And Thats Why You’re Single Baby…


Another day, another Eharmony candidate – another “wild card” if you will.  This one and I had been tossing BS banter back and forth for a couple of weeks and she was one of the ones that fell into “mystery woman” territory – and I love a good mystery.

One picture, far away, with big black sunglasses covering half her face – kneeling down, half hiding behind someones kid, but she was thin.

I am game.

Messaging was light, texting was light and I barely even knew what she looked like.

“Ok, meet you at 8pm on Wednesday”

She got to the spot first and sent me a text “ask for S when you get here, I am already seated” – Oh great.  I arrived 5 minutes later and walked in, a quick glance didn’t show any girls sitting alone from what I could see, so I squeamishly asked the male hostess ” I am looking for my friend S”

-Right this way sir, have you been to this location before?-

“No” – as I am watching like a hawk for my prize..

Then we rounded the corner and there she was.  Diamond earrings, tight black / lace dress, make-up – the whole bit.  Keep in mind I am in jeans, an un-tucked button-down and black Lacoste shoes.  Not on par with this tanned, black haired, red lipstick wearing rocket in her little black dress.

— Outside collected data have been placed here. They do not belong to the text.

Computed values

- SnReSe4 [P3m1], under 2 GPa: r²SCAN+rVV10 density of states N(E) averaged over approximately EF ± 0.2 eV 0.426 states/eV per atom, DOS spin polarization near EF 8.12 %, max. atomic spin moment ms 2.050 μ_B
- SnGeO4 [Cmmm]: PET-MAD-S 1.6 (machine-learned potential) frequency of the lowest Γ-point optical mode (negative values denote imaginary frequencies) 137.1 cm^-1
- CuAgCr2Ti2S8 [Imm2], uniaxial strain ∥ [100]: +3%: r2SCAN meta-GGA max. atomic spin moment ms 2.998 μ_B, strain energy 5.123 meV per atom, applied uniaxial stress (σ > 0 for tension) 3.066 GPa
- RuNiGeSi [Pmn2_1]: WC (remark: doubtful) density of states N(E) averaged over approximately EF ± 0.2 eV 0.110 states/eV per atom
- TiNbSi2 [Immm], biaxially strained by +1% in the (001) plane: GGA-PBE volume 15.5 Å3/atom
- Hf5Te4 [I4/m]: GGA-PBEsol density of states N(E) averaged over approximately EF ± 0.2 eV 0.517 states/eV per atom
- Al2GaAs3 [Imm2]: GGA-PBEsol hole effective mass mh* harmonically averaged over directions 0.184 m_e
- YHg [Pm-3m]: DFT-LDA elastic tensor component C44 39.79 GPa, isotropic Poisson ratio (VRH) 0.350, polycrystalline longitudinal elastic wave velocity vl 3.464 km s⁻¹, vt (polycrystal) 1.665 km s⁻¹, elastic Debye temperature θD 194.2 K
- HfPtSe4 [C2/m], +3.6% biaxial strain parallel to (100), zero out-of-plane strain: PBE+D3(BJ) computed electronic band gap 0.00 eV
- SnSiO4 [Cc], +2.4% [010] uniaxial strain, lateral dimensions fixed: GGA-PBEsol (remark: doubtful) hole effective mass mh* harmonically averaged over directions 4.149 m_e
- InGa2N2As [P3m1], biaxially strained by -2% in the (11-20) plane: GGA-PBEsol length of lattice vector a 3.509 angstrom, unit cell dimension c 8.763 angstrom, crystallographic density Dx 6.236 g/cm³, average distance from each atom to its closest neighbor 2.069 angstrom, minimum distance from In to its nearest neighbors 2.150 angstrom, longest In–neighbour distance in the first coordination sphere 2.161 angstrom
- cotunnite-type PbF2: PET-MAD-S 1.6 (machine-learned potential) formation energy from the elements -2.59 eV per atom; vs experiment: formation enthalpy = -664 kJ/mol, or -2.294 eV/atom (orthorhombic)
- Mn3Al [I4/mmm], biaxially strained by +1% in the (001) plane: GGA-PBEsol density of states N(E) averaged over approximately EF ± 0.2 eV 0.940 states/eV per atom, average Fermi velocity 2.562 10⁵ m/s, DOS spin polarization near EF -50.72 %, max. atomic spin moment ms 2.499 μ_B, strain energy 0.712 meV per atom, average of the two in-plane principal stresses (tension taken as positive) 1.172 GPa
- ZrWHf2N4 [P-3m1], lattice fixed to that of ZrWMo2N4: GGA-PBEsol average distance from each atom to its closest neighbor 2.178 angstrom, ⟨dNN⟩ (Hf site, 6-fold coordination) 2.203 angstrom
- CaBi2O4 [Fd-3m]: PBE0@PBE computed direct gap Eg,dir 3.496 eV
- HfTiSiGe [Pm], biaxially strained by -2% in the (001) plane: MACE-MPA-0 (machine-learned potential) volume 16.2 Å3/atom
- ZrTi2N3 [C2/m], biaxially strained by +2.4% in the (010) plane: r2SCAN meta-GGA length of lattice vector a 13.83 angstrom, b lattice parameter 3.044 angstrom, unit cell dimension c 6.329 angstrom, crystallographic density Dx 5.867 g/cm³, average distance from each atom to its closest neighbor 2.152 angstrom, minimum distance from N to its nearest neighbors 2.119 angstrom
- Ag2CdIn [Pmm2]: GGA-PBE frequency of the lowest Γ-point optical mode (negative values denote imaginary frequencies) 56.58 cm^-1
- AuAlSe2 [P63/mmc]: HSE06@PBE computed direct gap Eg,dir 2.058 eV
- Cu2InGaS4 [I-4], lattice fixed to that of Cu2InGaSe4: r2SCAN meta-GGA average distance from each atom to its closest neighbor 2.433 angstrom, ⟨dNN⟩ (S site, 4-fold coordination) 2.471 angstrom
- RbAgBr2 [P-3m1]: GGA-PBE frequency of the lowest Γ-point optical mode (negative values denote imaginary frequencies) 40.29 cm^-1
- Hf2ZrNb2N5 [R-3m], +1% biaxial strain in the (0001) plane: MACE-MPA-0 (machine-learned potential) strain energy 2.340 meV per atom, average of the two in-plane principal stresses (tension taken as positive) 3.264 GPa
- TaWMoN3 [R3], biaxially strained by +1.5% in the (0001) plane: PET-MAD-S 1.6 (machine-learned potential) strain energy 7.825 meV per atom, average of the two in-plane principal stresses (tension taken as positive) 8.043 GPa
- TiO2-II [Pbcn], -1% biaxial strain in the (010) plane: GFN1-xTB (tight binding) strain energy 1.640 meV per atom, average of the two in-plane principal stresses (tension taken as positive) -2.918 GPa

Awkwardness wasn’t an issue though, yet.

This chick had been single for 2-3 years, she’d traveled alone all over the world (her preference), worked downtown and was pretty much – as I’d soon find out – set in her ways and very stubborn.

We’d both already eaten, but I asked if she’d like to split an appetizer or something “No, I can go right to desert” before she ordered a big piece of chocolate cake covered in whip cream and various vanilla and chocolate sauces.

I ordered a beer – knowing full well it was unlikely I was going to want to see this one again after hearing her tales of abandoning various friends and family on trips after they wanted to take a shower lasting longer than 5 minutes, or asking to bypass the bush toilet in favor of one at a restaurant down the street.

“They just don’t understand that it’s my vacation too, and I am not waiting around on their bullshit”

These stories came in tidal waves, essentially equating to “me me me me me me me me me me” as she was scarfing down chocolate cake.

I was truly mesmerized by her antics, this girl truly didn’t care what I thought and if I may project for a second it may have even been a test.  I didn’t care to really know though.  She had told me of a job interview she’d recently had and as we exited the establishment and approached the parking lot we said our farewells before I went in for a quick hug and said “Good luck with that job interview eh”

As I turned and went for my car..

These mysteries aren’t ever as fun as I anticipate


One thought on “And Thats Why You’re Single Baby…

  1. I have a girlfriend just like that. 100%. It’s always all about her.. I can only handle her in small doses.. But she’s 27 and also still has her V card as well. So besides everything being always about her she can’t figure out why after a few dates they aren’t interested anymore… Mmm I wonder.